Indian-American pianist Kunal Lahiry did not hide his light under a bushel, sartorially, rhetorically, or musically. The artists are clearly equal collaborators, as it should be but rarely is. Like Slack, he has commissioned and collaborated on much cutting-edge work, in his case often on LGBTQ themes. But he often works with song singers; in the 2025-26 season, he returns to Weill with another Curtis-nurtured talent, baritone Jarrett Ott. I was impressed by Lahiry’s commitment, his musical versatility (some of the numbers played required prepared-piano techniques), and his uncanny ease at soft dynamics and in arpeggiated passagework. Sometimes — as in Mahler’s “Von der Schönheit,” in which Barron affirmed her suitability in timbre and depth of feeling for the Bohemian Jewish composer’s nonpareil style — Lahiry’s work grew over-percussive, with an awful lot of pedal for the small venue.

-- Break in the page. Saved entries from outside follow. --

O -11.009 3.626 1.531
N -9.401 1.02 1.748
O -4.719 3.526 1.746
N -12.613 1.022 1.756
O -14.091 3.534 1.76
O -7.927 3.536 1.76
O -14.163 9.025 1.754
O -11.01 9.041 1.785
O -4.719 -1.852 1.856
N -6.309 1.129 2
N -3.126 1.129 1.998
N -12.57 6.562 1.957
N -9.448 6.562 1.959
Al -11.005 1.898 2.063
Zn -6.372 -0.764 2.514
Al -14.083 1.855 2.482
Al -7.935 1.855 2.48
Al -4.718 1.869 2.518
Al -14.122 7.37 2.493
Al -11.01 7.362 2.482
Zn -9.464 -0.763 2.553
Zn -15.699 4.59 2.573
Zn -6.32 4.591 2.575
Zn -12.511 4.67 2.567
Zn -9.51 4.669 2.568
O -7.838 -3.508 4.295
Zn -11.006 1.881 4.284
O -14.051 1.977 4.301
O -7.966 1.978 4.299
N -6.319 -0.991 4.445
N -9.396 -1.193 4.47
N -15.73 4.358 4.504
N -6.291 4.36 4.506
N -12.636 4.629 4.55
N -9.389 4.623 4.551
Zn -6.309 -4.74 4.89
Al -7.805 -1.867 5.023
Al -14.118 3.646 5.029
Al -7.903 3.646 5.03
Zn -6.348 0.855 5.087
Al -11.015 3.967 5.115
Zn -9.53 0.548 5.328
Zn -12.487 0.553 5.331
O -14.147 3.509 6.838
N -12.629 0.994 7.215
N -9.389 0.994 7.213
Al -11.01 1.876 7.443
Al -14.188 1.856 7.58

Zn in place of one O atom (Al16N16O15Zn17, charge -3, atomic moments summing to 0.6 μB), loosely relaxed in r2SCAN:
64
Lattice="-6.2911 5.5144 5.0848 -6.2911 5.5144 -5.0848 -6.2911 -5.5144 5.0848" pbc="T T T"
Zn -9.339 4.708 -2.614
O -11.028 2.058 -0.907
O -7.855 2.022 -0.808
O -4.735 1.997 -0.792
O -11.032 7.469 -0.755
N -9.434 4.517 -0.663
N -6.37 4.34 -0.48
Zn -9.443 0.791 -0.293
Al -11.031 3.737 -0.273
Al -7.957 3.638 -0.06
Zn -6.344 0.922 0.021
Zn -3.14 0.918 0.023
Al -4.736 3.658 -0.05
Zn -9.42 6.364 -0.011
Al -11.034 9.141 0.002
O -11.027 3.651 1.514
N -9.373 1.11 1.62
N -12.696 1.161 1.607
O -14.28 8.957 1.701
O -4.748 -1.879 1.814
O -7.952 3.548 1.765
O -4.736 3.499 1.771
O -14.139 3.569 1.758
O -10.989 9.044 1.789
N -9.484 6.554 1.948
N -6.315 1.104 1.973
N -3.17 1.1 1.973
Al -11.023 1.909 2.05
N -12.578 6.559 1.951
Al -14.148 1.877 2.434
Al -7.931 1.857 2.443
Zn -6.398 -0.801 2.473
Al -4.742 1.842 2.52
Al -14.129 7.379 2.489
Al -11.03 7.398 2.476
Zn -15.74 4.559 2.575
Zn -6.341 4.551 2.569
Zn -12.53 4.665 2.563
Zn -9.542 4.666 2.561
Zn -9.69 -0.511 2.707
Zn -12.203 -0.225 2.943
Zn -11.044 1.668 4.241
O -14.227 2.003 4.246
O -7.932 -3.482 4.279
O -7.852 1.981 4.252
N -6.338 -0.997 4.424
N -6.308 4.348 4.499
N -15.764 4.364 4.504
N -12.636 4.582 4.532
N -9.428 4.588 4.525
N -9.406 -1.15 4.56
Zn -6.356 -4.747 4.807
Al -7.825 -1.865 5.021
Al -14.156 3.645 5.021
Al -7.919 3.632 5.019
Al -11.026 3.766 5.034
Zn -6.345 0.85 5.076
Zn -12.629 0.66 5.4
Zn -9.426 0.665 5.367
O -14.136 3.484 6.813
N -12.682 0.967 7.323
N -9.392 0.957 7.302
Al -11.032 1.851 7.376
Al -14.237 1.871 7.581

Zn in place of one N atom (Al16N15O16Zn17, charge +1), loosely relaxed in r2SCAN:
64
Lattice="-6.2911 5.5144 5.0848 -6.2911 5.5144 -5.0848 -6.2911 -5.5144 5.0848" pbc="T T T"
O -7.833 3.567 -3.277
Zn -9.395 4.693 -2.511
Zn -5.942 4.545 -2.23
O -10.935 2.047 -0.855
O -7.858 2.012 -0.769
O -4.71 2.005 -0.772
O -11.042 7.557 -0.765
N -9.444 4.466 -0.559
N -6.288 4.449 -0.351
Zn -9.468 6.357 -0.065
Zn -9.421 0.863 0.004
Zn -6.286 0.868 0.01
Zn -3.121 0.859 0.013
Al -4.679 3.648 0.024
Al -11.022 3.669 -0.046
Al -7.896 3.656 -0.006
Zn -12.576 6.351 0.023
Al -10.983 9.216 -0.012
Zn -12.704 0.527 1.288
O -14.229 3.655 1.732
O -11.058 3.433 1.773
O -7.869 3.542 1.823
O -4.701 3.543 1.837
O -10.875 8.926 1.766
N -9.45 6.49 1.884
N -9.379 1.07 1.958
N -6.292 1.067 1.967
N -3.195 1.054 1.982
N -12.579 6.575 1.971
Al -14.282 2.003 2.401
Zn -9.436 -0.809 2.54
Zn -6.292 -0.81 2.539
Al -7.835 1.87 2.517
Al -4.748 1.861 2.522
Zn -6.289 4.634 2.484
Zn -12.585 4.698 2.521
Al -10.981 7.296 2.492
Al -14.129 7.402 2.495
Al -10.938 1.788 2.551
Zn -9.443 4.663 2.556
Zn -15.747 4.791 2.56
O -8.081 -3.369 4.118
Zn -6.401 -4.448 4.2
O -14.116 2.036 4.226
O -11.052 2.019 4.331
O -7.825 2.051 4.326
N -9.478 -0.981 4.505
N -6.296 -1.042 4.496
N -15.735 4.51 4.489
N -12.572 4.519 4.471
N -9.421 4.492 4.51
N -6.277 4.601 4.643
Al -7.899 -1.786 4.987
Al -14.145 3.729 4.958
Al -11.013 3.729 5.003
Zn -12.603 0.86 5.111
Zn -9.408 0.869 5.084
Al -7.863 3.704 5.082
O -14.157 3.579 6.758
O -11.011 3.597 6.811
N -9.41 1.122 7.013
N -12.595 1.112 7.147
Al -14.272 1.931 7.417
Al -10.944 1.951 7.493

Zn in place of one N atom (Al16N15O16Zn17, charge +3), relaxed in r2SCAN:
64
Lattice="-6.2911 5.5144 5.0848 -6.2911 5.5144 -5.0848 -6.2911 -5.5144 5.0848" pbc="T T T"
Zn -9.449 4.694 -2.507
Zn -6.29 4.09 -2.27
O -10.942 2.039 -0.84
O -7.866 2.011 -0.773
O -4.712 2.011 -0.773
O -11.037 7.548 -0.772
N -9.435 4.486 -0.563
N -6.289 4.478 -0.429
Al -11.011 3.693 -0.068
Zn -9.417 0.846 -0.001
Zn -3.161 0.846 -0.002
Zn -6.289 0.854 0.011
Al -7.909 3.658 -0.005
Al -4.669 3.658 -0.004
Zn -12.58 6.342 0.021
Zn -9.48 6.353 -0.009
Al -10.975 9.188 -0.021
Zn -12.584 0.402 1.281
O -14.122 3.518 1.753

The program encompassed multiple (and challenging) styles and languages, with some numbers aptly joined without pause via the artists’ skilled timing and concentration. Everything performed was worth hearing — not a sentiment I often voice after recitals. Barron has a very distinctive personal timbre that can turn soulful or fiery plus a secure technical foundation enabling a wide range and precise dynamics. She impressively commanded the bouche fermée technique several of the works required; her approach can be incisive or teasingly subtle as needed.

Particular highlights included the disarming “La señora luna” by Cuba’s Ernesto Lecuona (1895-1963), the devastating “Ich wandre durch Theresienstadt” by Czech-born Ilse Weber, who perished at Auschwitz in 1944; Kamala Sankaram’s effective “The Far Shore,” which found Barron absolutely absorbed in the music; and Zubaida Azezi’s moving Uighur folk song “Ananurhan.” The last four numbers, in Chinese, evinced special meaning in Barron and Lahiry’s traversal: Ruo Huang’s slightly improvisatory “Fisherman’s Sonnet,” Chen Yi’s grippingly rendered “Monologue,” and the traditional “Northeastern Lullaby” and “Fengyang Flower Drum Song.” As with Slack and Miller, Barron and Lahiry proved themselves engaged artists well worth seeking out.